In an article published in this morning’s Australian about the university reform proposal (pdf) launched today by the Group of Eight, journalist Dorothy Illing wrote:

AUSTRALIA’S most powerful block of universities has thrown down the gauntlet to the major parties to introduce a radical new model for higher education underpinned by student vouchers and price deregulation. ….The centrepiece of the Group of Eight plan … is a system of portable government-funded scholarships that would shift control of demand for university places away from the commonwealth. (emphasis added)

Is there a difference between ‘vouchers’ and ‘scholarships’? Politically, they have different connotations.

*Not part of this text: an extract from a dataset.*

Calculated properties

1. a shorted capacitor of wurtzite AlN (0001) between Co(0001) electrodes, 8 cation planes thick, hcp Co strained to fit the film, abrupt single-domain model, at the interface that the polarization points away from: r2SCAN+rVV10 (remark: not checked against measurements; an electrode reconstructed) areal density of contacts from the film's N to the electrode's Co 20.6 per nm², shortest length of contacts from the film's N to the electrode's Co 2.01 Å, mean length of contacts from the film's N to the electrode's Co 2.19 Å, areal density of contacts from the film's Al to the electrode's Co 20.6 per nm², shortest length of contacts from the film's Al to the electrode's Co 2.67 Å, mean length of contacts from the film's Al to the electrode's Co 2.77 Å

DFT results

PBE+U predicts that Tl5VO4 (space group Pmn21) has a cell parameter a of 10.25 Å, a lattice constant b of 8.331 Å and a unit-cell parameter c of 6.045 Å.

Vouchers have long been associated with plans to end central control of public education, and the very word triggers knee-jerk negative reactions from some leftists. Scholarships, by contrast, are generally associated with reducing the cost of education to people judged academically able or financially needy. Most people intuitively think that is a good thing. It is no surprise that the Group of Eight chose the term ‘scholarships’ over ‘vouchers’.

Conceptually, however, what the Group of Eight is proposing is closer to vouchers. Both vouchers and scholarships are subsidies aimed at individuals, as opposed to the block grants used to finance Australian universities before 2005. Scholarships are usually awarded to individuals to attend a particular school or university. The key idea behind vouchers, by contrast, is that the beneficiary of the subsidy also gets to choose where it is spent. The ‘scholarships’ suggested by the Group of Eight could be redeemed for any accredited higher education course in Australia. Just like vouchers, they are aimed at creating a publicly-subsidised market.